Monday, February 11, 2008



Contrasting policies on wind

The Dominion Post on Saturday had an interesting article (offline) about wind farms in Germany and New Zealand, contrasting the very different ways the technology is used in the different countries. In New Zealand, we follow a "think big" paradigm, with generators installing large blocks of turbines in a single location in order to maximise the use of good wind resources and minimise the fixed costs of installation and grid connection. When we moved past the demonstration turbine stage, our wind farms have just got bigger and bigger - Hau Nui was 4 MW, Tararua 30 MW, Te Apiti 90 MW, Westwind 200 MW, and now both Meridian and Contact are planning 600+ MW farms, each the size of our largest hydro stations.

In Germany, they do things rather differently. There, the average windfarm is a single turbine, or at most a handful. And rather than being owned by a large power company like Meridian or Trustpower, they're owned by the local community - either a single farmer who got a loan from a bank, or a community trust. Where 99% of New Zealand's windfarms are owned by large generator/retailers, in Germany the situation is reversed, with 88% of wind farms in community ownership.

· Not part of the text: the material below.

r2SCAN+U+rVV10 predicts that BiCoGeO5 [P212121, No. 19] has a magnetic moment of 0.00 μ_B/atom. r2SCAN+U predicts that Ruddlesden-Popper Ca2MnO4 [I41/acd, No. 142] has a ρ of 4.10 g/cm³ and a decomposition energy (negative if stable) of -14 meV per atom. In the lab, Ca2MnO4 (K2NiF4 type, I4/mmm) shows a density of 4.067 g/cm³ (powder, 298 K, from measured lattice constants, X-ray density). an optimally tuned hybrid (PBE-based) gives NbSbO4 [Pna21] a tuned fraction of short-range exact exchange of 21.2 % and a quadratic spread of the Wannier function used to tune the functional of 1.15 Å². r2SCAN+rVV10 predicts that O7Ru2Ti [P21/c, No. 14] has a formation energy of -1.71 eV per atom. r2SCAN gives O4PdS [C2/c, No. 15] a magnetic moment of 0.00 μ_B/atom. r2SCAN+rVV10 predicts that AlBi2Nd [P6/mmm, No. 191] has an average volume per atom of 28.7 Å^3/atom. r2SCAN predicts that BeMg2O3 [Cmc21, No. 36] has a magnetic moment of 0.00 μ_B/atom. a learned potential, on a structure that the potential relaxed and DFT didn't predicts that Si6Sm4Tc7 [Im-3m, No. 229] has a mean atomic volume of the structure optimised with a machine-learned potential and not with DFT of 17.00 Å^3/atom, an energy of formation ΔEf from a machine-learned interatomic potential at the geometry optimized with that potential rather than DFT of -0.383 eV per atom and a machine-learned force field energy above the hull of competing phases (MLFF-optimised geometry, not optimised by DFT) of 223 meV per atom. r2SCAN+rVV10 gives MgHfPt2Sb2 [Pmn21] a ρ of 11.62 g/cm³, a decomposition energy (negative if stable) of 360 meV per atom, an E_coh per atom of 4.97 eV per atom and a total DOS at the Fermi energy of 0.08 per eV per atom. r2SCAN gives Hf2B [C2/m] an average volume per atom of 16.5 Å^3/atom. r2SCAN+U gives F7FeNi2 [P-1, No. 2] a formation energy of -2.41 eV per atom. r2SCAN predicts that a (001) slab of Mg3Na2Pb2 [C2/m, No. 12] has a surface energy per unit area of 0.20 J/m^2. r2SCAN+rVV10 gives La2CoTiS5 [P21/c] a ρ of 4.96 g/cm³, a decomposition energy (negative if stable) of 44 meV per atom and an E_coh per atom of 5.65 eV per atom. r2SCAN gives AuIrO2 [R-3m, No. 166] an average volume per atom of 13.2 Å^3/atom. r2SCAN+U predicts that AlCu5FeO13Rh5 [P3m1, No. 156] has a stabilisation energy of the lowest-energy order found (collinear or non-collinear) with respect to the candidate's own magnetic order of 0.0 meV per magnetic atom, an energy lowering due to spin noncollinearity with the structure frozen of 0.0 meV per magnetic atom, a noncollinear stabilization energy relative to the most stable collinear configuration of 0.0 meV per magnetic atom and an energy of the FM state above the lowest magnetic order (collinear or noncollinear) of 2 meV per magnetic atom. HSE06 gives O4ReSi [C2/m, No. 12] a theoretical smallest valence-to-conduction band separation at the same k-point of 2.03 eV and a ρ of 8.30 g/cm³. r2SCAN+rVV10 predicts that HfMoO5 [P-1] has a formation energy of -2.81 eV per atom. r2SCAN gives FO3SrV [P-62c, No. 190] a formation energy of -3.17 eV per atom. r2SCAN+rVV10 gives a (10-10) slab of AlF6O6P3 [R-3c, No. 167] a surface energy per unit area of 0.05 J/m^2. r2SCAN gives O32Ru15 [Fmmm, No. 69] an average volume per atom of 10.7 Å^3/atom. r2SCAN predicts that IrMg3O5 [C2/m, No. 12] has a ρ of 6.11 g/cm³, a decomposition energy (negative if stable) of 107 meV per atom and an E_coh per atom of 5.13 eV per atom. r2SCAN predicts that a (010) slab of Ca2La7N9Ni3 [C2/m, No. 12] has a surface energy per unit area of 0.69 J/m^2. r2SCAN gives RuSi3W2 [P1, No. 1] a formation energy of -0.30 eV per atom. r2SCAN+rVV10 predicts that ZnPtS2 [P2/m] (no spin) has an average volume per atom of 19.1 Å^3/atom.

Engineering culture is obviously a factor in this. New Zealand's electricity engineers are firmly mired in the top-down, "think big" culture of the 80's. But mostly, the different outcomes are the result of different policies and different policy cultures. New Zealand suffered a neo-liberal revolution in the 80's and 90's, which imposed rigid ideological blinkers on our policy culture. "Markets produce perfect outcomes", and "government cannot do anything right" have been the prevailing policy dogmas, and as a result our policy has been on of laissez faire non-intervention. The exact mix of generation technologies has been left to the market - which in the absence of an internalised cost of carbon, has chosen gas or even coal as a "solution".

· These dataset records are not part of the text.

First-principles data

formula	system	functional	remark	¹⁷O NMR quadrupolar coupling parameter C_Q [MHz]
amorphous Ga-Zn mixed oxide with a molar Ga-to-Zn ratio of 5:1	O atom (bonded to 2 Ga; 2.85 Å from the defect) at interstitial H (charge -1; as H on metal; nearest metals Ga at 1.5 Å, Ga at 2.0 Å, Ga at 3.2 Å, Zn at 3.3 Å and Ga at 3.6 Å)	LAK on r2SCAN geometries	such values missed their lab check; a learned potential made the glass; usually not the lowest form at this charge; includes a lasting rearrangement of the glass	-4.75
a-InGaZnO₄ model prepared by cooling at 270 K/ps	O atom (bonded to 2 In and 1 Ga at 1.91 to 2.10 Å), defect-free, melt-quenched sample 4	HSE06 on r2SCAN geometries	such values missed their lab check; a learned potential made the glass	5.13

Computed values

VASP (HSE06 single points, Freysoldt) run on HfO2 with a four-coordinated vacancy next to lanthanum under Δμ(O) = −4.15 eV conditions (remark: Fermi level 2 eV below the conduction edge) finished: ΔEf = 3.46 eV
Computed values

| Formula | Space group | System | Functional | Remark | Result |
|---|---|---|---|---|---|
| Pb2BiLa3Sn2O12 | No. 146 | - | HSE | doubtful: it includes the strain energy of another functional's geometry | mixing enthalpy with respect to R3 SnBi2PbO6 and R3 SnLa2PbO6 11.84 meV atom⁻¹ |
| GaZn3Ag12 | No. 123 | neutral zinc vacancy defect (VZn) (site 2 of 2), 32-atom supercell | HSE | - | electronic DOS in a window of about ±0.4 eV centered on the Fermi energy 0.230 states/eV per atom |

DFT results

thermal Ru ALD on Ru(0001) with [Ru(tmm)(p-cymene)] as precursor and O2 as co-reactant, doses: 10 Pa for 2 s then 100 Pa for 10 s, with 5 s purges, cymene: p-cymene, tmm: trimethylenemethane by a mean-field microkinetic model on r2SCAN+rVV10//rev-vdW-DF2 (worse than guessing on published processes) (remark: this model missed its lab check; the model has no sink for the precursor's carbon, so any that stays limits growth; self-limited growth, with solid RuO2 favoured) → net per-cycle Ru growth at 300 °C 1.1 atoms/nm²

(The government's brief dalliance with incentives in the form of carbon credits through the Projects Mechanism isn't any great departure from this, firstly because incentives are a free-market oriented policy, and secondly because they were really just a way of representing future carbon prices).

By contrast, Germany does things rather differently. For a start, they have a "feed-in tariff", essentially setting the price electricity retailers must pay wind generators at an artificially high level (meaning that electricity users subsidise wind farms). Secondly, they have regulations requiring electricity retailers to connect to wind farms at reasonable cost, and to take all the electricity hey generate (so wind displaces cheaper but dirtier forms of generation from the mix). Thirdly, they directly subsidised the cost of turbines, though this has now stopped. In New Zealand, these ideas would be considered heresy, "picking winners", a return to Muldoonism. But the blunt fact is that they have worked. Germany has become a world-leader in wind energy, with over 20 GW of installed capacity. And its easy to install more, as the community ownership model results in fewer objections. By contrast, New Zealand was a late adopter of wind, though we are beginning to catch up as more sites have been surveyed and rising gas prices (and the threat of carbon prices) have made it cost-competitive with gas.

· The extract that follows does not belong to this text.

VRuCoSi3 (space group R3m), at 12 GPa | DFT (PBEsol) | mean atomic volume: 13 Å3/atom
Ag2H6P2IBr (space group Pm) | r2SCAN meta-GGA | theoretical electronic band gap: 2.8 eV
tetragonal Al₂Se₂Te (space group I4₁md), 4 GPa | r2SCAN meta-GGA | volumetric change: -11.20 %
L10 PdMn (space group P4/mmm), ε = -2.25% along [110], all other strain components zero | r2SCAN meta-GGA | mean NN distance: 2.653 Å | shortest Mn–neighbor distance in the first coordination shell: 2.653 Å | maximum first-shell bond length around manganese: 3.153 Å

(And for those tempted to spew free market ideology about how picking winners never works, the German policies have already paid for themselves. See W Krewitt & J Nitsch, "The German Renewable Energy Sources Act — an investment into the future pays off already today", Renewable Energy 28 533 - 542).

One lesson in this is that there is more than one way to do it, and that rigid adherence to the free market is not necessarily the most effective path (something our policy community is only just realising as people form the 90's move on). But we should also be asking ourselves whether we've chosen the right path. A report from the Parliamentary Commissioner for the Environment has found definite advantages to the community ownership model for wind generation, including reduced environmental impacts, greater public acceptance, and efficiency gains by locating generation close to demand. Our current policy framework effectively makes this model impossible. If we want those benefits (and they are significant), then we are going to have to shift not just our policy, but also our policy culture.